# torch_geometric.nn.conv.SuperGATConv

class SuperGATConv(in_channels: int, out_channels: int, heads: int = 1, concat: bool = True, negative_slope: float = 0.2, dropout: float = 0.0, add_self_loops: bool = True, bias: bool = True, attention_type: str = 'MX', neg_sample_ratio: float = 0.5, edge_sample_ratio: float = 1.0, is_undirected: bool = False, **kwargs)[source]

Bases: MessagePassing

The self-supervised graph attentional operator from the “How to Find Your Friendly Neighborhood: Graph Attention Design with Self-Supervision” paper.

$\mathbf{x}^{\prime}_i = \alpha_{i,i}\mathbf{\Theta}\mathbf{x}_{i} + \sum_{j \in \mathcal{N}(i)} \alpha_{i,j}\mathbf{\Theta}\mathbf{x}_{j},$

where the two types of attention $$\alpha_{i,j}^{\mathrm{MX\ or\ SD}}$$ are computed as:

\begin{align}\begin{aligned}\alpha_{i,j}^{\mathrm{MX\ or\ SD}} &= \frac{ \exp\left(\mathrm{LeakyReLU}\left( e_{i,j}^{\mathrm{MX\ or\ SD}} \right)\right)} {\sum_{k \in \mathcal{N}(i) \cup \{ i \}} \exp\left(\mathrm{LeakyReLU}\left( e_{i,k}^{\mathrm{MX\ or\ SD}} \right)\right)}\\e_{i,j}^{\mathrm{MX}} &= \mathbf{a}^{\top} [\mathbf{\Theta}\mathbf{x}_i \, \Vert \, \mathbf{\Theta}\mathbf{x}_j] \cdot \sigma \left( \left( \mathbf{\Theta}\mathbf{x}_i \right)^{\top} \mathbf{\Theta}\mathbf{x}_j \right)\\e_{i,j}^{\mathrm{SD}} &= \frac{ \left( \mathbf{\Theta}\mathbf{x}_i \right)^{\top} \mathbf{\Theta}\mathbf{x}_j }{ \sqrt{d} }\end{aligned}\end{align}

The self-supervised task is a link prediction using the attention values as input to predict the likelihood $$\phi_{i,j}^{\mathrm{MX\ or\ SD}}$$ that an edge exists between nodes:

\begin{align}\begin{aligned}\phi_{i,j}^{\mathrm{MX}} &= \sigma \left( \left( \mathbf{\Theta}\mathbf{x}_i \right)^{\top} \mathbf{\Theta}\mathbf{x}_j \right)\\\phi_{i,j}^{\mathrm{SD}} &= \sigma \left( \frac{ \left( \mathbf{\Theta}\mathbf{x}_i \right)^{\top} \mathbf{\Theta}\mathbf{x}_j }{ \sqrt{d} } \right)\end{aligned}\end{align}

Note

For an example of using SuperGAT, see examples/super_gat.py.

Parameters:
• in_channels (int) – Size of each input sample, or -1 to derive the size from the first input(s) to the forward method.
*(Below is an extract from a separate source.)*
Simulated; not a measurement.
{"formula": "C18H22N4O4", "space_group": "P-1", "property": "spin–orbit splittings at the band edges", "method": {"name": "r²SCAN with spin–orbit coupling", "program": "dft", "known_error": "In our tests on 11 semiconductors with no atom heavier than tellurium, r²SCAN's split-off energies were typically 5% under the measured ones (in Carrier and Wei, arXiv:cond-mat/0403409), while its gaps are usually too narrow, and its spin splittings have had only one test against measurement (Sakano et al., arXiv:1205.3005)."}, "notes": ["The bands, and so the gap, were made self-consistent with spin–orbit coupling, with no atom moved.", "The crystal has an inversion, which with time reversal keeps every level twofold, so no band's spins are split.", "Coordinates of k are in the reciprocal axes of the conventional cell."], "caution": "The crystal's structure or ground state is in some doubt; see the notes after the results.", "structure": {"cell": {"a": 5.77, "b": 8.569, "c": 8.839, "alpha": 75.34, "beta": 87.23, "gamma": 78.41}, "sites": [["C", "2i", 0.0157, 0.4474, 0.4412], ["C", "2i", 0.0771, 0.2004, 0.9547], ["C", "2i", 0.1062, 0.6922, -0.0025], ["C", "2i", 0.1484, 0.8272, 0.2425], ["C", "2i", 0.2576, 0.3341, 0.4519], ["C", "2i", 0.2872, 0.2365, 0.329], ["C", "2i", 0.3202, 0.652, 0.0786], ["C", "2i", 0.3435, 0.7226, 0.2011], ["C", "2i", 0.4715, 0.8686, 0.6769], ["H", "2i", 0.0106, 0.4724, 0.6775], ["H", "2i", 0.0885, 0.6426, 0.8987], ["H", "2i", 0.1226, 0.6265, 0.5422], ["H", "2i", 0.1569, 0.882, 0.3397], ["H", "2i", 0.1567, 0.1567, 0.3458], ["H", "2i", 0.2464, 0.1624, 0.015], ["H", "2i", 0.2529, 0.3192, 0.2121], ["H", "2i", 0.2809, 0.2484, 0.5676], ["H", "2i", 0.2905, 1.0149, 0.7968], ["H", "2i", 0.3976, 0.4061, 0.4391], ["H", "2i", 0.5096, 0.6943, 0.2634], ["O", "2i", 0.307, 0.8816, 0.59], ["O", "2i", 0.4569, 0.9446, 0.7914], ["N", "2i", 0.0573, 0.1355, 0.8339], ["N", "2i", 0.4779, 0.4548, 0.959]], "relaxed_in": "r²SCAN+rVV10", "starting_structure": "a measured one from the Crystallography Open Database"}, "values": {"r²SCAN_gap_without_the_coupling_eV": 2.0, "r²SCAN_gap_with_the_coupling_eV": 2.0, "valence_top_at": "near k = (−0.25, 0.38, 0.04)", "conduction_bottom_at": "zone-boundary point k = (0, 0.5, 0)", "valence_spin_splitting_meV": 0, "valence_spin_splitting_coefficient_α_eV_Å": 0, "conduction_spin_splitting_meV": 0, "conduction_spin_splitting_coefficient_α_eV_Å": 0}, "ground_state": {"method": "r²SCAN+rVV10", "program": "dft", "energy_above_hull_meV_per_atom": 196, "magnetic_order": "none"}, "notes_on_the_results": {"notes": ["Without the coupling, neither edge is a threefold level that lies clear of the other bands, so no split-off energy is given.", "The remaining notes are on the crystal's structure and ground state.", "In our tests on crystals of molecules, so narrow a gap in r²SCAN+rVV10 was typically 25 to 40% narrower than HSE06's, which may itself be too narrow."]}, "run_times": {"this_property": ["r²SCAN single point, 2 runs (48 atoms): 5 s (24 k-points) and 15 s (112 k-points) on 16 vCPUs (AMD EPYC).", "r²SCAN single point with band energies, 3 runs (48 atoms, 24 k-points): from 8 s (bands at 15 k-points) to 18 s (bands at 117 k-points) on 16 vCPUs (AMD EPYC), summing to 36 s.", "r²SCAN+SOC single point with band energies (48 atoms, 24 k-points, with a search for the band edges over many further k-points): 21 s on 16 vCPUs (AMD EPYC).", "Together these used 21 vCPU-minutes."]}}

• out_channels (int) – Size of each output sample.

• heads (int, optional) – Number of multi-head-attentions. (default: 1)

• concat (bool, optional) – If set to False, the multi-head attentions are averaged instead of concatenated. (default: True)

• negative_slope (float, optional) – LeakyReLU angle of the negative slope. (default: 0.2)

• dropout (float, optional) – Dropout probability of the normalized attention coefficients which exposes each node to a stochastically sampled neighborhood during training. (default: 0)

• add_self_loops (bool, optional) – If set to False, will not add self-loops to the input graph. (default: True)

• bias (bool, optional) – If set to False, the layer will not learn an additive bias. (default: True)

• attention_type (str, optional) – Type of attention to use ('MX', 'SD'). (default: 'MX')

• neg_sample_ratio (float, optional) – The ratio of the number of sampled negative edges to the number of positive edges. (default: 0.5)

• edge_sample_ratio (float, optional) – The ratio of samples to use for training among the number of training edges. (default: 1.0)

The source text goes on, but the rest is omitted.